• _Provided text_
- Opening Delimiter -

Application by female scientists is particularly encouraged.

The event will take place from 21st to 25th July 2014 (arrival 20th
July afternoon, departure 25th July after noon) in the Benedictine
nunnery Frauenwoerth on the Fraueninsel in Chiemsee between Munich and
Salzburg:

 http://www.frauenwoerth.de/english/

The Volkswagen Foundation will kindly sponsor this event:

 http://www.volkswagenstiftung.de/en/foundation.html

To get an idea of this summer school, especially of its
interdisciplinary character, please see the material provided at end
of this message. Junior participants will be particularly expected to
contribute to the questions and answers sessions and to the round
table discussions.

Important dates:

 Deadline for application: 17th March 2014
 Notification of acceptance: 24st March 2014
 Communication of precise air fare (if applicable): 31st March 2014

Applications are to be sent, in a single PDF document, by email, to

 ptc14 at math.lmu.de

PhD students need to send a CV of at most 2 pages, a brief letter of
motivation and one letter of reference. Postdocs only need to send a
CV of at most 2 pages. All applicants need to tell whether they also
apply for funding and, if so, to which extent. Only a limited amount
of funding is available. Applicants for funding are expected to stay
for the whole week, and to tell the extent to which they can be funded
by other sources.

- Closing Delimiter -

• _Exercise goal_
According to the summer school announcement, in what file format must applications be sent by email?

• _Extracted information_
- Opening Delimiter -

Relaxed surfaces of Mg2Ge3O8 (P63mc)

Miller indices refer to the conventional cell with roughly a = 5.7 Å, c = 9.6 Å. A slab's termination, or an adsorbate's site, needn't be the most stable one. Unless it was free, the lattice is the bulk crystal's, which may come from another functional.

A (0001) slab (12 Ge, 8 Mg and 32 O atoms), relaxed in r2SCAN with the first 26 atoms held:
52
Lattice="5.7487 0 0 -2.8743 4.9785 0 0 0 31.9369" pbc="T T F"
Mg 0 3.319 11.819
O 2.874 1.659 12.807
O 0 1.601 12.91
O -1.488 4.178 12.91
O 1.488 4.178 12.91
Ge 1.405 0.811 13.843
Ge 4.344 0.811 13.843
Ge 2.874 3.356 13.843
O 0 0 14.866
O 2.874 0.194 14.917
O 1.605 2.392 14.917
O 4.143 2.392 14.917
Mg 0 3.319 15.459
Mg 2.874 1.659 16.478
O 0 3.319 17.466
O 1.386 0.8 17.569
O 4.362 0.8 17.569
O 2.874 3.378 17.569
Ge 0 1.622 18.502
Ge -1.469 4.167 18.502
Ge 1.469 4.167 18.502
O 0 0 19.525
O -1.269 2.586 19.576
O 1.269 2.586 19.576
O 0 4.784 19.576
Mg 2.874 1.659 20.118
Mg 2.874 1.659 7.477
O 1.344 0.776 8.122
O 4.404 0.776 8.122
O 0 3.319 8.121
O 2.874 3.426 8.122
Ge 0 1.647 9.11
Ge -1.448 4.155 9.11
Ge 1.448 4.155 9.11
O 0 0 10.1
O -1.296 2.571 10.19
O 1.296 2.571 10.19
O 0 4.816 10.19
Mg 2.874 1.659 10.868
Mg 0 3.319 21.123
O 2.874 1.659 22.097
O 0 1.636 22.278
O -1.457 4.16 22.278
O 1.457 4.16 22.278
Ge 1.435 0.828 23.254
Ge 4.314 0.828 23.254
Ge 2.874 3.322 23.254
Mg 0 3.319 23.909
O 0 0 24.205
O 2.874 0.188 24.217
O 1.6 2.395 24.217
O 4.149 2.395 24.217

A (11-20) slab (24 Ge, 16 Mg and 64 O atoms), relaxed in r2SCAN:
104
Lattice="9.318 0 0 0 9.957 0 0 0 26.1534" pbc="T T F"
O 7.962 2.786 7
O 3.303 7.171 7
O 1.812 4.229 7.278
O 6.471 5.728 7.278
Ge 7.103 4.086 7.64
Ge 2.444 5.871 7.64
Mg 8.544 1.638 8.558
Mg 3.885 8.319 8.558
O 3.48 0.258 8.77
O 1.193 1.887 8.826
O 5.947 3.307 8.811
O 1.288 6.65 8.811
O 5.852 8.07 8.826
O 8.139 9.699 8.77
Ge 2.047 3.483 8.927
Ge 6.706 6.474 8.927
Mg 4.866 1.641 8.989
O 7.977 4.874 9.044
O 3.318 5.083 9.044
Mg 0.207 8.316 8.989
O 3.356 2.576 9.868
O 8.015 7.381 9.868
Ge 2.284 0.862 10.014
Ge 6.943 9.095 10.014
O 6.045 0.73 10.195
O 1.386 9.227 10.195
Ge 6.924 4.038 10.33
O 1.228 4.355 10.261
O 5.887 5.602 10.261
Ge 2.265 5.919 10.33
O 8.004 2.494 10.362
O 3.345 7.463 10.362
O 1.434 1.71 11.534
O 6.093 8.247 11.534
O 3.33 0.106 11.58
Ge 7.004 1.497 11.625
Mg 3.885 3.401 11.591
Mg 8.544 6.556 11.591
Ge 2.345 8.46 11.625
O 7.989 9.851 11.58
O 5.891 3.203 11.691
Mg 0.247 3.311 11.716
O 7.989 4.705 11.743
O 3.33 5.252 11.743
Mg 4.906 6.646 11.716
O 1.232 6.754 11.691
Ge 2.302 0.916 12.93
O 8.037 2.482 12.93
O 3.378 7.475 12.93
Ge 6.961 9.041 12.93
O 6.004 0.698 12.962
O 1.345 9.259 12.962
O 3.378 2.496 13.223
Ge 6.961 4.063 13.223
O 1.345 4.28 13.191
O 6.004 5.677 13.191
Ge 2.302 5.894 13.223
O 8.037 7.461 13.223
O 3.33 0.273 14.411
Mg 4.906 1.667 14.437
Mg 0.247 8.29 14.437
O 7.989 9.684 14.411
O 1.232 1.776 14.462
Ge 2.345 3.481 14.529
Ge 7.004 6.476 14.529
O 5.891 8.181 14.462
Mg 8.544 1.578 14.562
O 6.093 3.268 14.619
O 7.989 4.873 14.573
O 3.33 5.084 14.573
O 1.434 6.689 14.619
Mg 3.885 8.379 14.562
Ge 2.265 0.94 15.823
O 3.345 2.485 15.791
O 8.004 7.472 15.791
Ge 6.924 9.017 15.823
O 5.887 0.623 15.893
O 1.228 9.334 15.893
O 1.386 4.249 15.959
O 6.045 5.708 15.959
Ge 6.943 4.117 16.139
Ge 2.284 5.84 16.139
O 8.015 2.403 16.285
O 3.356 7.554 16.285
O 3.318 0.105 17.109
O 7.977 9.852 17.109
Ge 6.706 1.496 17.226
Mg 0.207 3.338 17.164
Mg 4.866 6.619 17.164
Ge 2.047 8.461 17.226
O 1.288 1.671 17.342
O 5.852 3.092 17.327
O 1.193 6.865 17.327
O 5.947 8.286 17.342
O 8.139 4.721 17.383
O 3.48 5.236 17.383
Mg 3.885 3.341 17.596
Mg 8.544 6.616 17.596
Ge 2.444 0.893 18.514
Ge 7.103 9.064 18.514
O 6.471 0.749 18.875
O 1.812 9.208 18.875
O 3.303 2.192 19.153
O 7.962 7.765 19.153

A (10-10) slab (18 Ge, 12 Mg and 48 O atoms), relaxed in r2SCAN:
78
Lattice="5.7487 0 0 0 9.318 0 0 0 29.2554" pbc="T T F"
O 2.874 2.974 7.084
O 0 3.112 7.082
Ge 1.384 2.364 7.988
Ge 4.364 2.364 7.988
O 1.449 6.25 8.053
O 4.3 6.25 8.053
O 0 1.203 8.572
Mg 2.874 4.934 8.698
Mg 2.874 7.571 8.739
O 2.874 1.254 8.839
Ge 0 6.821 8.869
O 1.595 3.424 9.477
O 4.154 3.424 9.477
O 1.266 8.079 9.789
O 4.483 8.079 9.789
Mg 0 0.258 10.423
Ge 2.874 2.213 10.47
Mg 0 3.957 10.474
O 2.874 6.125 10.509
O 0 5.934 10.574
O 1.448 1.411 11.303
O 4.301 1.411 11.303
Ge 1.467 7.041 11.366
Ge 4.281 7.041 11.366
O 0 8.089 11.993
O 2.874 3.339 12.061
O 2.874 8.045 12.188
O 0 3.426 12.314
Ge 1.469 2.354 12.916
Ge 4.28 2.354 12.916
O 1.5 6.077 12.961
O 4.249 6.077 12.961
O 2.874 1.415 13.702
O 0 1.322 13.776
Mg 0 4.995 13.8
Ge 2.874 7.013 13.795
Mg 0 8.643 13.833
O 1.275 3.428 14.497
O 4.474 3.428 14.497
O 1.6 8.087 14.758
O 4.149 8.087 14.758
Mg 2.874 3.985 15.423
Mg 2.874 0.336 15.456
Ge 0 2.354 15.461
O 2.874 5.981 15.479
O 0 6.074 15.553
O 1.375 1.418 16.294
O 4.374 1.418 16.294
Ge 1.405 7.013 16.34
Ge 4.343 7.013 16.34
O 2.874 8.085 16.942
O 0 3.386 17.067
O 0 7.998 17.194
O 2.874 3.43 17.262
Ge 1.407 2.382 17.889
Ge 4.342 2.382 17.889
O 1.427 6.07 17.953
O 4.322 6.07 17.953
O 2.874 1.275 18.682
O 0 1.466 18.747
Mg 2.874 4.917 18.832
Ge 0 6.872 18.786
Mg 2.874 8.616 18.781
O 1.609 3.42 19.466
O 4.14 3.42 19.466
O 1.279 8.083 19.779
O 4.469 8.083 19.779
Ge 2.874 2.162 20.387
O 0 5.913 20.416
Mg 0 2.912 20.517
Mg 0 0.275 20.557
O 2.874 5.862 20.683
O 1.426 1.591 21.202
O 4.323 1.591 21.202
Ge 1.49 7.023 21.267
Ge 4.259 7.023 21.267
O 0 7.633 22.171
O 2.874 7.771 22.174

A (10-12) slab (18 Ge, 12 Mg and 48 O atoms), relaxed in r2SCAN with the first 28 atoms held:
78
Lattice="5.7487 0 0 0 13.6369 0 0 0 24.4098" pbc="T T F"
O 2.874 11.623 10.446
O 0 11.65 10.562
O 1.488 4.247 11.109
O 4.261 4.247 11.109
Mg 0 1.01 11.249
Ge 2.874 5.485 11.228
O 1.605 6.922 11.354
O 4.143 6.922 11.354
O 1.605 13.599 11.486
O 4.143 13.599 11.486
Ge 1.405 11.711 11.783
Ge 4.344 11.711 11.783
Mg 2.874 8.524 11.993
O 1.386 9.897 12.203
O 4.362 9.897 12.203
Mg 0 6.616 12.383
O 0 2.381 12.714
O 2.874 2.494 12.75
Ge 1.469 3.708 12.891
Ge 4.279 3.708 12.891
O 2.874 11.994 12.988
Mg 2.874 0.494 13.127
O 2.874 5 13.084
O 0 11.818 13.084
O 0 4.892 13.253
Ge 0 9.934 13.446
O 0 7.988 13.848
O 2.874 8.015 13.963
O 2.874 1.643 7.269
O 1.381 8.074 7.772
O 4.368 8.074 7.772
Mg 2.874 4.617 7.916
Mg 2.874 9.579 8.038
O 1.248 10.644 7.95
O 4.501 10.644 7.95
Ge 0 9.37 8.056
O 1.352 3.571 8.194
O 4.396 3.571 8.194
Ge 1.572 1.842 8.535
Ge 4.177 1.842 8.535
Mg 0 12.124 8.571
O 1.446 13.599 8.792
O 4.303 13.599 8.792
O 2.874 6.023 9.318
O 0 6.181 9.314
Mg 0 4.186 9.547
Ge 1.401 7.417 9.476
Ge 4.347 7.417 9.476
O 0 1.996 9.586
O 2.874 1.765 9.883
O 0 8.648 9.856
O 2.874 8.552 9.873
Ge 2.874 13.458 9.968
O 1.36 0.572 14.508
O 4.388 0.572 14.508
Ge 0 1.856 14.613
Mg 2.874 11.022 14.581
O 1.281 3.242 14.856
O 4.467 3.242 14.856
O 1.305 9.975 14.954
O 4.444 9.975 14.954
Mg 0 4.828 15.22
Ge 1.433 8.066 15.181
Ge 4.316 8.066 15.181
O 1.378 6.208 15.457
O 4.371 6.208 15.457
Mg 2.874 2.966 16.046
O 2.874 12.394 16.09
Ge 1.456 0.009 16.204
Ge 4.292 0.009 16.204
Mg 0 10.419 16.345
Ge 2.874 6.02 16.363
O 0 8.356 16.392
O 0 1.262 16.52
O 2.874 7.918 16.52
O 0 12.434 16.567
O 2.874 1.081 16.852
O 2.874 4.558 17.208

- Closing Delimiter -

• _Solution_
In a single PDF document.